All other features of Bison are particular to Bison, and are changing. Bison is actively maintained and continuously evolving. It should come as no surprise that an older version of Bison will not accept Bison source code which uses newer features that do no not exist at all in the older Bison. Regrettably, in spite of reasonable effort to maintain compatibility, the reverse situation may also occur: it may happen that code developed using an older version of Bison does not build with a newer version of Bison without modifications.
Because Bison is a code generation tool, it is possible to retain its output and distribute that to the users of the program. The users are then not required to have Bison installed at all, only an implementation of the programming language, such as C, which is required for processing the generated output.
It is the output of Bison that is intended to be of the utmost portability. So, that is to say, whereas the Bison grammar source code may have a dependency on specific versions of Bison, the generated parser from any version of Bison should work with with a large number of implementations of C, or whatever language is applicable.
The recommended best practice for using Bison (in the context of software that is distributed in source code form) is to ship the generated parser to the downstream users. Only those downstream users who engage in active development of the program who need to make changes to the grammar file need to have Bison installed at all, and those users can install the specific version of Bison which is required.
Following this recommended practice also makes it possible to use a more recent Bison than what is available to users through operating system distributions, thereby taking advantage of the latest techniques that Bison allows.

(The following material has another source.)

PBEsol gives AlScIn$_{2}$N$_{4}$ (Cmmm, orthorhombic) (remark: doubtful) a hole eff. mass (directional harmonic avg.) of 0.590 m_e. r2SCAN gives NaBeN (P63/mmc) (remark: doubtful) a hole eff. mass (directional harmonic avg.) of 0.670 m_e. rVV10 predicts that Y$_{2}$AsPSe$_{8}$ (C2, monoclinic) (remark: doubtful) has a hole eff. mass (directional harmonic avg.) of 1.128 m_e. r2SCAN+D3(BJ) gives RhClBr2 (C2/m) a hole eff. mass (directional harmonic avg.) of 2.300 m_e and a largest normal-mode wavenumber at the simulation cell's Brillouin-zone center of 302.3 cm⁻¹. LDA gives SrBiSe$_{3}$ (C2/m, monoclinic) a hole eff. mass (directional harmonic avg.) of 0.317 m_e. PBEsol predicts that strontium monoaluminate (Fd-3m, cubic) has a hole eff. mass (directional harmonic avg.) of 1.978 m_e, a Voigt–Reuss–Hill shear modulus of 34.10 GPa, a Hill Young's modulus E$_{H}$ of 95.45 GPa, a C11 of 174.9 GPa and a C12 of 149.9 GPa. r2SCAN gives Cs$_{2}$CaI$_{2}$Cl$_{2}$ (I4/mmm, tetragonal) a hole eff. mass (directional harmonic avg.) of 1.266 m_e and a largest normal-mode wavenumber at the simulation cell's Brillouin-zone center of 251.5 cm⁻¹. PBEsol+D3 gives RbAgH$_{2}$Cl$_{4}$ (I222, orthorhombic) (remark: doubtful) a hole eff. mass (directional harmonic avg.) of 2.462 m_e. PBEsol gives BiNbO4 (Cm) (remark: doubtful) a hole eff. mass (directional harmonic avg.) of 1.873 m_e. r2SCAN+D3(BJ) gives BaOCl (C2/m) (remark: doubtful) a hole eff. mass (directional harmonic avg.) of 5.373 m_e. LDA predicts that ScSeF (P4/nmm) has a hole eff. mass (directional harmonic avg.) of 0.448 m_e. PBEsol gives TlK$_{4}$CuO$_{2}$S (P4/mmm, tetragonal) (remark: doubtful) a hole eff. mass (directional harmonic avg.) of 3.883 m_e. WC gives Al2BP2As (P3m1) a hole eff. mass (directional harmonic avg.) of 0.273 m_e. PBEsol predicts that Al4PAsSb2 (Pmm2) has a hole eff. mass (directional harmonic avg.) of 0.222 m_e, a Voigt–Reuss–Hill shear modulus of 33.74 GPa, a Hill Young's modulus E$_{H}$ of 86.24 GPa, a Poisson's ratio ν$_{H}$ in the Hill approximation of 0.278 and an empirically estimated Vickers hardness of 5.095 GPa. r2SCAN predicts that KBeP (P6$_{3}$/mmc, hexagonal) has a hole eff. mass (directional harmonic avg.) of 0.416 m_e. r2SCAN predicts that Mg$_{3}$ZnSeTe$_{3}$ (Pm, monoclinic) has a hole eff. mass (directional harmonic avg.) of 0.443 m_e.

Some features of Bison have been, or are being adopted into other Yacc-like programs. Therefore it might seem that is a good idea to write grammar code which targets multiple implementations, similarly to the way C programs are often written to target multiple compilers and language versions. Other than the Yacc subset described by POSIX, the Bison language is not rigorously standardized. When a Bison feature is adopted by another parser generator, it may be initially compatible with that version of Bison on which it was based, but the compatibility may degrade going forward. Developers who strive to make their Bison code simultaneously compatible with other parser generators are encouraged to nevertheless use specific versions of all generators, and still follow the recommended practice of shipping generated output. For example, a project can internally maintain compatibility with multiple generators, and choose the output of a particular one to ship to the users. Or else, the project could ship all of the outputs, arranging for a way for the user to specify which one is used to build the program.